- _What is expected_:
Output every line below exactly.

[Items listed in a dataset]
BEGIN

Simulation summary

Crystal  Space group  System  Functional  Result
CaBi2O6  P42/mnm  at 300 K  r2SCAN  frequency below which heat is carried (50%) 55 cm-1; frequency below which heat is carried (90%) 137 cm-1
AlInO3  Pnma  holes  HSE06 + SOC  Seebeck coefficient at 300 K (doping 1e+18 per cm³) 706 μV/K; Seebeck coefficient at 300 K (doping 1e+19 per cm³) 508 μV/K; Seebeck coefficient at 300 K (doping 1e+20 per cm³) 316 μV/K; Seebeck coefficient at 300 K (doping 1e+21 per cm³) 156 μV/K
BiMgO5P  P21/c  temperature: 600 K  r2SCAN  frequency below which heat is carried in 100 nm grains (50%) 51 cm-1; frequency below which heat is carried in 100 nm grains (90%) 382 cm-1
S3Sc2  C2/m  -  r2SCAN  hole Frohlich coupling 1.32; hole polaron binding 61 meV; hole polaron mass 0.86 m_e; mean longitudinal polar phonon 45 meV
Simulation summary

Within HSE06, the (010) orthorhombic Zr$_{2}$CrN$_{3}$ surface (Immm) (thickness t = 6.7 Å) (remark: doubtful: it includes the strain energy of another functional's geometry) is found to have a surface energy σ of 1.23 J/m2.
The (001) surface of Mg5Pd6Sn (P2/m) (13.2 Å film) was studied in r2SCAN, where its surface energy σ equals 1.25 J/m2.
the (100) orthorhombic Ba$_{3}$Pd$_{2}$Ga$_{2}$ surface (Immm) (thickness t = 8.7 Å) was studied in vdW-DF-cx (remark: doubtful: it includes the strain energy of another functional's geometry), where its surface energy σ equals 0.84 J/m2.
Within r2SCAN+SOC, the (100) tetragonal CaAuBi$_{2}$ surface (P4/nmm) (thickness t = 11.7 Å) is found to have a surface energy σ of 0.49 J/m2.
the (100) tetragonal NaBTiO$_{4}$ surface (I$\bar{4}$) (thickness t = 4.9 Å) was studied in PBEsol, where its surface energy σ equals 0.49 J/m2.
Within LDA, a (101)-oriented SrGaAlSe₄ surface (P4/nbm) (12.0 Å thick) (remark: doubtful: it includes the strain energy of another functional's geometry) is found to have a surface energy σ of 0.69 J/m2.
Within r2SCAN, the (010) monoclinic Pb$_{4}$SnSe$_{4}$Te surface (Cm) (thickness t = 4.3 Å) is found to have a surface energy σ of 0.21 J/m2.
the (010) orthorhombic TaNiGe surface (Pnma) (thickness t = 5.6 Å) was studied in r2SCAN+rVV10, where its surface energy σ equals 2.76 J/m2.
Within HSE06, the (100) monoclinic ordered In$_{0.5}$Al$_{0.5}$S surface (C2) (thickness t = 20.0 Å) (remark: doubtful: it includes the strain energy of another functional's geometry) is found to have a surface energy σ of -0.06 J/m2.
the (110) cubic SrCaSn surface (F$\bar{4}$3m) (thickness t = 16.3 Å) was studied in r2SCAN, where its surface energy σ equals 0.62 J/m2.
Within GAM, the (11$\bar{2}$0) rhombohedral AcGaF$_{6}$ surface (R$\bar{3}$m) (thickness t = 3.6 Å) (remark: doubtful: it includes the strain energy of another functional's geometry) is found to have a surface energy σ of 0.37 J/m2.
the (100) monoclinic CoNiInSb surface (P2$_{1}$) (thickness t = 9.7 Å) was studied in PBEsol, where its surface energy σ equals 0.82 J/m2.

Calculations on AcLa3Ru [C2/m] with DFT (r2SCAN) yield a density of states at the Fermi energy including spin-orbit interaction of 1.07 per eV per atom. Calculations on SSn2Sr2Y2 [I4/mmm] with DFT (r2SCAN) yield an unscreened plasma energy of the conduction electrons of 1.82 eV, a minimum Drude plasma frequency over polarization directions of 1.29 eV, a ħω of the lowest plasmon of 12.43 eV, a solar absorptance at zero transmittance of 58 %, a fraction of daylight transmitted by a 10-nm-thick film of 36 % and a width of the hyperbolic region of 0.00 eV.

rVV10 predicts that 3R-molybdenum diselenide (remark: without LO-TO splitting) has a highest optical phonon frequency at Γ of 327 cm⁻¹. In the lab, MoSe2 (monolayer, P63/mmc) shows a highest zone-centre phonon of 355.1 cm⁻¹ (monolayer, 4 K, near-resonant Raman).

END

- _Result of the exercise_:
Simulation summary

Crystal  Space group  System  Functional  Result
CaBi2O6  P42/mnm  at 300 K  r2SCAN  frequency below which heat is carried (50%) 55 cm-1; frequency below which heat is carried (90%) 137 cm-1
AlInO3  Pnma  holes  HSE06 + SOC  Seebeck coefficient at 300 K (doping 1e+18 per cm³) 706 μV/K; Seebeck coefficient at 300 K (doping 1e+19 per cm³) 508 μV/K; Seebeck coefficient at 300 K (doping 1e+20 per cm³) 316 μV/K; Seebeck coefficient at 300 K (doping 1e+21 per cm³) 156 μV/K
BiMgO5P  P21/c  temperature: 600 K  r2SCAN  frequency below which heat is carried in 100 nm grains (50%) 51 cm-1; frequency below which heat is carried in 100 nm grains (90%) 382 cm-1
S3Sc2  C2/m  -  r2SCAN  hole Frohlich coupling 1.32; hole polaron binding 61 meV; hole polaron mass 0.86 m_e; mean longitudinal polar phonon 45 meV
Simulation summary

Within HSE06, the (010) orthorhombic Zr$_{2}$CrN$_{3}$ surface (Immm) (thickness t = 6.7 Å) (remark: doubtful: it includes the strain energy of another functional's geometry) is found to have a surface energy σ of 1.23 J/m2.
The (001) surface of Mg5Pd6Sn (P2/m) (13.2 Å film) was studied in r2SCAN, where its surface energy σ equals 1.25 J/m2.
the (100) orthorhombic Ba$_{3}$Pd$_{2}$Ga$_{2}$ surface (Immm) (thickness t = 8.7 Å) was studied in vdW-DF-cx (remark: doubtful: it includes the strain energy of another functional's geometry), where its surface energy σ equals 0.84 J/m2.
Within r2SCAN+SOC, the (100) tetragonal CaAuBi$_{2}$ surface (P4/nmm) (thickness t = 11.7 Å) is found to have a surface energy σ of 0.49 J/m2.
the (100) tetragonal NaBTiO$_{4}$ surface (I$\bar{4}$) (thickness t = 4.9 Å) was studied in PBEsol, where its surface energy σ equals 0.49 J/m2.
Within LDA, a (101)-oriented SrGaAlSe₄ surface (P4/nbm) (12.0 Å thick) (remark: doubtful: it includes the strain energy of another functional's geometry) is found to have a surface energy σ of 0.69 J/m2.
Within r2SCAN, the (010) monoclinic Pb$_{4}$SnSe$_{4}$Te surface (Cm) (thickness t = 4.3 Å) is found to have a surface energy σ of 0.21 J/m2.
the (010) orthorhombic TaNiGe surface (Pnma) (thickness t = 5.6 Å) was studied in r2SCAN+rVV10, where its surface energy σ equals 2.76 J/m2.
Within HSE06, the (100) monoclinic ordered In$_{0.5}$Al$_{0.5}$S surface (C2) (thickness t = 20.0 Å) (remark: doubtful: it includes the strain energy of another functional's geometry) is found to have a surface energy σ of -0.06 J/m2.
the (110) cubic SrCaSn surface (F$\bar{4}$3m) (thickness t = 16.3 Å) was studied in r2SCAN, where its surface energy σ equals 0.62 J/m2.
Within GAM, the (11$\bar{2}$0) rhombohedral AcGaF$_{6}$ surface (R$\bar{3}$m) (thickness t = 3.6 Å) (remark: doubtful: it includes the strain energy of another functional's geometry) is found to have a surface energy σ of 0.37 J/m2.
the (100) monoclinic CoNiInSb surface (P2$_{1}$) (thickness t = 9.7 Å) was studied in PBEsol, where its surface energy σ equals 0.82 J/m2.

Calculations on AcLa3Ru [C2/m] with DFT (r2SCAN) yield a density of states at the Fermi energy including spin-orbit interaction of 1.07 per eV per atom. Calculations on SSn2Sr2Y2 [I4/mmm] with DFT (r2SCAN) yield an unscreened plasma energy of the conduction electrons of 1.82 eV, a minimum Drude plasma frequency over polarization directions of 1.29 eV, a ħω of the lowest plasmon of 12.43 eV, a solar absorptance at zero transmittance of 58 %, a fraction of daylight transmitted by a 10-nm-thick film of 36 % and a width of the hyperbolic region of 0.00 eV.

rVV10 predicts that 3R-molybdenum diselenide (remark: without LO-TO splitting) has a highest optical phonon frequency at Γ of 327 cm⁻¹. In the lab, MoSe2 (monolayer, P63/mmc) shows a highest zone-centre phonon of 355.1 cm⁻¹ (monolayer, 4 K, near-resonant Raman).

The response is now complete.